----- SOURCE EXTRACT
[PATCH mptcp-next v7 3/4] mptcp: implement .splice_read

Geliang Tang posted 4 patches 2 months, 1 week ago
There is a newer version of this series
[PATCH mptcp-next v7 3/4] mptcp: implement .splice_read
Posted by Geliang Tang 2 months, 1 week ago
From: Geliang Tang <tanggeliang@kylinos.cn>

This patch implements .splice_read interface of mptcp struct proto_ops
as mptcp_splice_read() with reference to tcp_splice_read().

Signed-off-by: Geliang Tang <tanggeliang@kylinos.cn>
---
 net/mptcp/protocol.c | 136 +++++++++++++++++++++++++++++++++++++++++++
 1 file changed, 136 insertions(+)
----------
• [TASK OBJECTIVE] In one to three sentences, explain how the patch on mptcp implements the .splice_read interface, naming the structure the interface belongs to and both functions mentioned.
----- RAW DATA
First-principles data

beta-gallium oxide (C2/m, monoclinic), Ar_i defect / HSE06 / nearest-neighbour Ar–O distance, charge state 0 2.29 Å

Computed values

ordered CsBr0.75I0.25 [Cmmm] | HSE | calculated direct band gap: 4.996 eV
Cu2MgSnSSe3 [Cm] | r²SCAN | calculated direct band gap: 0.326 eV
Mg2Pb3S3Se2 [R-3m] | BLYP | calculated direct band gap: 1.127 eV
rock-salt GaN, (111)-plane biaxial strain: -3% | TM | calculated direct band gap: 3.071 eV [experimental value: unstrained GaN (2H, P63mc): band gap = 3.4 eV]
CaSn2Se3 [P-3m1] | HSE | calculated direct band gap: 0.627 eV
Ca2Pb [Fm-3m] | optB86b-vdW | calculated direct band gap: 0.680 eV [experimental value: Ca2Pb (Pnma): band gap = 0.46 eV (temperature dependence of resistivity)]
YAlO2S [P4mm] | HSE | calculated direct band gap: 4.669 eV
ordered In0.5Al0.5BN2 [Pm], -2.25% strain applied along the [001] axis | HSE | calculated direct band gap: 3.695 eV
Na2TlPSe4 [I-42m] | evGW0@r²SCAN | calculated direct band gap: 3.499 eV
ordered Sn0.75Ge0.25S0.5Se1.5 [P3m1], (0001)-plane biaxial strain: +1.6%, cell clamped out of plane | HSE06+D3(BJ) | calculated direct band gap: 1.197 eV | energy difference ΔE with respect to the unstrained lattice: 5.770 meV/atom | ⟨σ∥⟩ (tension positive): 2.466 GPa
B3As2Sb [P3m1] | HSE | calculated direct band gap: 2.336 eV
Cs2SiS3 [C2/m], -2.25% strain applied along the [010] axis | SCAN0 | calculated direct band gap: 5.004 eV
CaNbOsGa [F-43m] | CAM-B3LYP | calculated direct band gap: 3.864 eV
Al3NAs2 [Imm2] | HISS | calculated direct band gap: 0.876 eV
In2Ga2P3Sb [R3m] | HSE (remark: doubtful) | calculated direct band gap: 0.282 eV
ordered SnS1.5Se0.5 [Pm] | r²SCAN+rVV10 | calculated direct band gap: 1.464 eV
NaTlSe2 [R-3m], on the lattice of NaTlS2 | N12-SX | calculated direct band gap: 0.953 eV
YLuO2H2 [P-4m2] | HSE | calculated direct band gap: 5.260 eV | harmonic mean of the directional hole effective masses: 1.483 m_0
cubic BaZrO3 [Pm-3m], -2% strain applied along the [001] axis | GW (G₀W₀@HSE06) | calculated direct band gap: 5.369 eV [experimental value: unstrained BaZrO3 (cubic perovskite, Pm-3m): smallest direct gap = 4.86 eV (UV-visible transmittance)]
RbCsPb2As2 [C2/m] | TASK (remark: doubtful: the gap is so narrow that the bands may be crossed or inverted) | calculated direct band gap: 0.087 eV
Mg2CuInSe4 [I-42m] | TASK | calculated direct band gap: 1.677 eV
rhombohedral LaAlO3 [R-3c], +1.5% shear strain between [1-100] and [11-20] | PBEsol+D3(BJ) | calculated direct band gap: 3.709 eV [experimental value: unstrained LaAlO3 (perovskite, R-3c): band gap = 5.6 eV]
AgScPbO4 [I-4] | HSE | calculated direct band gap: 2.374 eV | harmonic mean of the directional hole effective masses: 3.249 m_0
ordered Ga0.25Al0.75P0.5As0.5 [Amm2], at p = 4 GPa | WC | calculated direct band gap: 1.320 eV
First-principles data

Within r2SCAN meta-GGA, Sr2GaTe4 (space group P2_1/m) is found to have a lattice constant a of 8.031 Å, a lattice constant b of 6.649 Å, a lattice constant c of 9.361 Å, a density of 5.246 g/cm³, a mean distance to the nearest neighbour of 2.837 Å and a β of the conventional cell of 106.9 °.
Within r2SCAN meta-GGA, Au substituting for Te in beta-TeO3 (12.5% Au) is found to have a lattice constant a of 4.931 Å, a lattice constant c of 13.11 Å, a mean distance from the doped site to its 6 nearest neighbours of 1.984 Å and a change in volume per atom of -0.326 %.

Calculated properties

crystal, symmetry, system, functional, remark, result, expt.
W2AlGaB2, C2, "Ge substituting for Al, 1 in 5", DFT-r2SCAN, -, unit cell dimension a 3.218 Å; b 13.76 Å; unit-cell edge length c 3.132 Å; mean shortest interatomic distance from the doping site 2.353 Å; change in average atomic volume 0.217 %, -
magnesium chromite (MgCr2O4), I4_1/amd, "Li replacing Mg (LiMg), 1 of 4 replaced", DFT-PBEsol, -, unit cell dimension a 5.903 Å; unit-cell edge length c 8.066 Å; average distance from the dopant site to its 4 nearest neighbors 1.957 Å; change in average atomic volume -1.359 %, -
lead zirconate titanate 50/50 (Pb2ZrTiO6), Pm, "F replacing O (FO) (next to 1 Zr), 1 of 18 replaced", DFT-PBE, -, unit cell dimension a 4.065 Å; b 8.091 Å; unit-cell edge length c 4.381 Å; mean shortest interatomic distance from the doping site 2.146 Å; change in average atomic volume 0.471 %, -
B20 CoSi, P213, "Ge substituting for Si, 1 in 16", DFT-PBEsol, -, unit cell dimension a 4.399 Å; average distance from the dopant site to its 13 nearest neighbors 2.550 Å; change in average atomic volume 0.814 %, -
vanadium difluoride (VF2), P4_2/mnm, -, DFT-PBE, -, unit cell dimension a 4.829 Å; unit-cell edge length c 3.286 Å; theoretical density 3.854 g/cc; average nearest-neighbor distance ⟨dNN⟩ 2.093 Å; shortest interatomic contact 2.093 Å, "a = 4.8, c = 3.24 Å (rutile, X-ray diffraction), density = 3960 kg/m³, or 3.96 g/cm³ (tetragonal)"
ScGaO3, C2/m, "N replacing O (NO) (next to 1 Ga and 2 Sc), 16.7% N substitution", DFT-PBEsol, -, unit cell dimension a 12.73 Å; b 3.183 Å; unit-cell edge length c 6.029 Å; average distance from the dopant site to its 3 nearest neighbors 2.038 Å; change in average atomic volume 1.953 %, -
Sr2ZrRuO6, I4/m, "F replacing O (FO) (6-fold site), 8.33% F substitution", DFT-r2SCAN, -, unit cell dimension a 5.717 Å; unit-cell edge length c 8.075 Å; average distance from the dopant site to its 2 nearest neighbors 2.154 Å; change in average atomic volume 1.176 %, -
trihafnium tetranitride (Hf3N4), I-43d, -, DFT-PBEsol, -, unit cell dimension a 7.519 Å; theoretical density 9.241 g/cc; average nearest-neighbor distance ⟨dNN⟩ 2.044 Å; average distance d_avg from Hf to the 4 nearest atoms 2.044 Å, "Hf3N4 (cubic (c-Hf3N4), I-43d): density = 13.06 g/cm³"
Ge9Si5, Cm, "In replacing Si (InSi) (site 2 of 5), 1 of 15 replaced", DFT-PBEsol, -, unit cell dimension a 6.884 Å; b 3.974 Å; unit-cell edge length c 22.76 Å; average distance from the dopant site to its 4 nearest neighbors 2.566 Å; change in average atomic volume 1.256 %, -
delafossite CuRhO2, R-3m, "Zn substituting for Cu, 1 in 7", DFT-PBEsol, -, unit cell dimension a 3.079 Å; unit-cell edge length c 17.00 Å; average distance from the dopant site to its 2 nearest neighbors 1.922 Å; change in average atomic volume 0.838 %, -
Ga2InN3, R3, -, DFT-r2SCAN, -, unit cell dimension a 5.732 Å; unit-cell edge length c 16.14 Å, -
VNbAs2Cl2, P2/m, "Ta substituting for Nb, 1 in 4", DFT-PBEsol, doubtful: the cell may not be fully relaxed, unit cell dimension a 5.909 Å; b 3.269 Å; unit-cell edge length c 6.491 Å; average distance from the dopant site to its 6 nearest neighbors 2.537 Å; change in average atomic volume 0.268 %, -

Computed values

cubic vanadium osmium antimonide VOsSb [F-43m] by DFT (r2SCAN) => mass density 10.92 g/cm^3, atomisation energy per atom 5.29 eV/atom
rhombohedral calcium gallium arsenide CaGa2As2 [R-3m] by DFT (r2SCAN) => mass density 4.77 g/cm^3, E_compound − E_competing phases -21 meV per atom, atomisation energy per atom 3.48 eV/atom; vs experiment: CaGa2As2 (trigonal): density = 4.793 g/cm³ (200 K, calculated from X-ray cell)
CaCl [P4/nmm] by DFT (r2SCAN) => E_f -1.85 eV/atom
tetragonal calcium nickel phosphide CaNi2P2 [I4/mmm] by DFT (r2SCAN) => electron-phonon resistivity at 300 K 14.1 μΩ cm
monoclinic Sr2(CO3)F2 [Cm] by hybrid DFT (HSE06) => calculated Eg (direct) 6.82 eV
trigonal nickel platinum indium antimonide NiPtInSb [P3m1] by DFT (r2SCAN) => electron-phonon resistivity at 300 K 8.3 μΩ cm
delafossite AgScO2 [R-3m] by hybrid DFT (HSE06) => calculated Eg (direct) 4.16 eV
cubic zirconium gallium hydride Zr3GaH [Pm-3m] by DFT (PBE) => mass density 6.77 g/cm^3, E_compound − E_competing phases 39 meV per atom, atomisation energy per atom 5.11 eV/atom, DOS at the Fermi level 0.67 per eV per atom
tetragonal ordered Cs0.5Rb0.5N3 [P4/m] by hybrid DFT (HSE06) => calculated Eg (direct) 5.45 eV, calculated band gap including spin-orbit coupling 5.44 eV
ZnSc2O4 [Fd-3m] by DFT (r2SCAN) => mean atomic volume 11.9 Å³ per atom
cubic Mg-Cu-Ga compound MgCu2Ga [Fm-3m] by DFT (PBE) => mass density 6.41 g/cm^3, E_compound − E_competing phases 43 meV per atom, atomisation energy per atom 2.93 eV/atom, DOS at the Fermi level 0.21 per eV per atom
rhombohedral mercury zirconium fluoride HgZrF6 [R-3] by DFT (r2SCAN) => E_f -3.08 eV/atom
trigonal Pb2(BO3)I [P321] by at 0 K, r²SCAN => max. clamped EO coefficient rij 2.68 pm/V, maximum n³r (clamped) 23.4 pm/V, clamped n³r/ε in the optimal direction (ε parallel to the applied field) 2.29 pm/V
LiNbO3-type LiTaO3 by PBE0 => calculated Eg (direct) 6.21 eV, mass density 7.46 g/cm^3; vs experiment: smallest direct gap = 4.9 eV (298 K), density = 7.451 g/cm³ (trigonal, 293 K)
cubic potassium silver bromide K3AgBr4 [Pm-3m] by optB86b-vdW => mass density 3.55 g/cm^3, E_compound − E_competing phases 64 meV per atom
orthorhombic Ba3NbSbAs2O [Pnma] by r²SCAN+rVV10 => mean atomic volume 33.3 Å³ per atom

Simulation summary

crystal	symmetry	method	remark	mixing enthalpy with respect to C2/m Mg$_{5}$HgO$_{6}$ and C2/m Zn$_{5}$HgO$_{6}$ [meV per atom]
Hg1 Mg2 O6 Zn3	#5	LDA	doubtful: the cell and its end members may not have kept one structure	-7.786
----------
• [TASK RESPONSE] The .splice_read interface of the mptcp struct proto_ops is implemented as mptcp_splice_read(). This is done with reference to tcp_splice_read().